How to Write an Ending

I love writing endings almost as much as I love reading them. The only problem is that I hate tying up loose ends. I see short stories as snippets in my characters’ lives, and unless they die, I can’t imagine tying a neat bow on their lives or stories. So imagine my discontent trying to write the end to my Portland story. I moved out of Portland today and drove up to Washington for a week of R&R at my parents’ house before relocating to Brooklyn. As I drove the same highway I’ve driven dozens of times in the last two years, I tried to figure how best to sum up my time and experiences in Portland. I couldn’t, really. It’s hard to write your ending when you’re already thinking of your next beginning.

The road home.

The road home.

East

She drove away in the morning, drinking her last cup of Stumptown coffee. The night before was supposed to be an end, but it was a false start. Two years in this town over.

The sky wasn’t raining like it did the day before. That seemed like more appropriate weather for her goodbye. Today it was thick, lazy clouds with no sign of a sun break. A lethargic goodbye, like they had this morning. Of course there was a boy. There’s always a boy when there’s a goodbye.

The other day on the radio she heard “Goin’ Mobile,” “Rambling Man,” and “Like a Rolling Stone.” She sensed a trend. This wasn’t the first town she had left behind. She didn’t intend for it to be the last. She had a silly superstition about Elton John’s song “Tiny Dancer”: if she heard it on the radio, she thought it was going to be a good day. So when it came on the radio when she was about ten minutes outside Portland, she smiled and turned the volume up a little louder.

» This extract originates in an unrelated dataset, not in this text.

Computed values

DFT-r2SCAN gives WReSe4 (space group P-6m2) a density of states within about 0.2 eV of the Fermi energy of 0.553 states/eV per atom. r2SCAN+rVV10 predicts that GeSb₂Te₄ (space group R3̄m, #166) (+2% uniaxial strain along [1-100]) (remark: doubtful) has a density of states within about 0.2 eV of the Fermi energy of 0.329 states/eV per atom. WC gives Co₄N (space group Pm3̄m, #221) (on the lattice of Mn4N) a density of states within about 0.2 eV of the Fermi energy of 1.339 states/eV per atom, a DOS spin polarization near E_F of -78.05 % and a maximum local spin moment of 1.882 μB. As measured, Co4N (Pm-3m) has an ordered moment of 1.75 μB (film, for Co, 17 K, polarised neutron reflectivity at 0.5 T). DFT-r2SCAN gives Sr2BiNbO6 (space group P4/mmm) a density of states within about 0.2 eV of the Fermi energy of 0.129 states/eV per atom. DFT-PBE predicts that PtCuAl₂ (space group P3̄m1, #164) has a density of states within about 0.2 eV of the Fermi energy of 0.413 states/eV per atom and a mean Fermi velocity ⟨v_F⟩ of 8.395 10⁵ m/s. DFT-PBE gives FeCuB8 (space group C2/m) a density of states within about 0.2 eV of the Fermi energy of 0.210 states/eV per atom. DFT-PBEsol gives In₄PAsSb₂ (space group Cm, #8) (+1% biaxial strain in the (001) plane) (remark: doubtful) a density of states within about 0.2 eV of the Fermi energy of 0.038 states/eV per atom. DFT-PBE gives PtSiCSn (space group P3m1, #156) a density of states within about 0.2 eV of the Fermi energy of 0.418 states/eV per atom. DFT-PBE predicts that SrCd₂Sb₂ (space group P3̄m1, #164) has a density of states within about 0.2 eV of the Fermi energy of 0.031 states/eV per atom. rVV10 predicts that NiAs-type TiTe has a density of states within about 0.2 eV of the Fermi energy of 0.685 states/eV per atom and a mean Fermi velocity ⟨v_F⟩ of 2.375 10⁵ m/s. DFT-PBEsol gives LaPt (space group Cmcm, #63) a density of states within about 0.2 eV of the Fermi energy of 0.723 states/eV per atom, a mean Fermi velocity ⟨v_F⟩ of 5.507 10⁵ m/s, an orientationally averaged unscreened plasma frequency of 5.417 eV and a ρ × λ (directional average) of 10.86 10⁻¹⁶ Ω m². DFT-PBEsol gives Ni₆GeSi (space group P4/mmm, #123) (-1.2% biaxial strain in the (001) plane) (remark: doubtful) a density of states within about 0.2 eV of the Fermi energy of 0.451 states/eV per atom. DFT-PBEsol predicts that YCd₃ (space group Fm3̄m, #225) (at 4 GPa) has a density of states within about 0.2 eV of the Fermi energy of 0.307 states/eV per atom and a mean Fermi velocity ⟨v_F⟩ of 8.585 10⁵ m/s. rev-vdW-DF2 gives ReMoO₆ (space group Amm2, #38) a density of states within about 0.2 eV of the Fermi energy of 0.194 states/eV per atom. DFT (LDA) gives MnVP₂ (space group Pmn2₁, #31) (-3% uniaxial strain along [100]) a density of states within about 0.2 eV of the Fermi energy of 0.815 states/eV per atom. DFT-PBEsol gives Fe₃Co₂Mn (space group P3̄m1, #164) (on the lattice of Fe3Co2Pt) a density of states within about 0.2 eV of the Fermi energy of 0.899 states/eV per atom, a DOS spin polarization near E_F of 28.21 % and a maximum local spin moment of 2.697 μB. DFT-PBEsol gives Pt2Ni2SiGe3 (space group Pm) (+3% biaxial strain in the (001) plane) a density of states within about 0.2 eV of the Fermi energy of 0.306 states/eV per atom, a strain-induced change in total energy of 16.98 meV per atom and an avg. in-plane stress (+ = tension) of 6.215 GPa. DFT-r2SCAN predicts that GaBBi₂ (space group P4̄m2, #115) (at 4 GPa) has a density of states within about 0.2 eV of the Fermi energy of 0.083 states/eV per atom. DFT-r2SCAN predicts that NiFe (space group R3̄m, #166) has a density of states within about 0.2 eV of the Fermi energy of 0.819 states/eV per atom, a mean Fermi velocity ⟨v_F⟩ of 3.852 10⁵ m/s, a DOS spin polarization near E_F of -68.05 % and a maximum local spin moment of 2.772 μB. Experiment gives Fe0.5Ni0.5 (alloy, Fm-3m) an ordered moment of 2.54 μB (single crystal, for Fe, 300 K, disordered, neutron scattering). DFT-PBE gives TaW₆ (space group I4/mmm, #139) (-1.5% biaxial strain in the (001) plane) (remark: doubtful) a density of states within about 0.2 eV of the Fermi energy of 0.348 states/eV per atom. DFT-PBE gives PtNi₃ (space group C2/m, #12) (-0.5% uniaxial strain along [001]) a density of states within about 0.2 eV of the Fermi energy of 1.570 states/eV per atom, a DOS spin polarization near E_F of -72.60 %, a maximum local spin moment of 0.742 μB, a strain-induced change in total energy of 0.236 meV per atom and a uniaxial normal stress (compression negative) of -1.220 GPa. AM05 gives cubic Laves phase ZrV₂ (+1% biaxial strain in the (110) plane) a density of states within about 0.2 eV of the Fermi energy of 1.905 states/eV per atom. DFT-r2SCAN predicts that zinc-blende GaBi (-2% biaxial strain in the (110) plane) has a density of states within about 0.2 eV of the Fermi energy of 0.073 states/eV per atom. BLYP gives Co₃Pt₂Cu₃ (space group P4̄m2, #115) a density of states within about 0.2 eV of the Fermi energy of 1.091 states/eV per atom, a DOS spin polarization near E_F of -67.19 % and a maximum local spin moment of 1.742 μB.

She didn’t cry; she had already gotten that out of her last week after the first attempt at goodbye with him. It was an accidental goodbye, a fight. An implosion. She cried a lot that night–for him, for her, mostly for the end of things. She teared up a little, sure, while she sang along to the song. She was scared, which is a natural emotion, but not an easy one. It’s important to have a soundtrack for these kinds of things, something to look back on. She’s not sure what she will remember years from now when she looks back on her time in Portland: her education, her friendships, or her many romantic missteps. Perhaps it will be the realization that she’s getting older and can’t keep making the same excuses she could before.

Portland is better for her as a town for transition. It’s easy to stay here, even easier to wind up here. But not for her. For her it’s the kind of town you enjoy before it spoils, like a summer fling. It’s the kind of town you pass through on your way to somewhere else. It’s her first time heading east. She doesn’t know if she’ll put roots down where so many foundations have already been built. She knows she’ll miss the wildness and freedom and pioneer spirit of the west as she heads toward a land of heritage and traditions. Maybe she’ll settle there; maybe she’ll come back. She would like to think that she can do both. It’s hard to choose your ending when you feel like you’re still in the middle of the your story.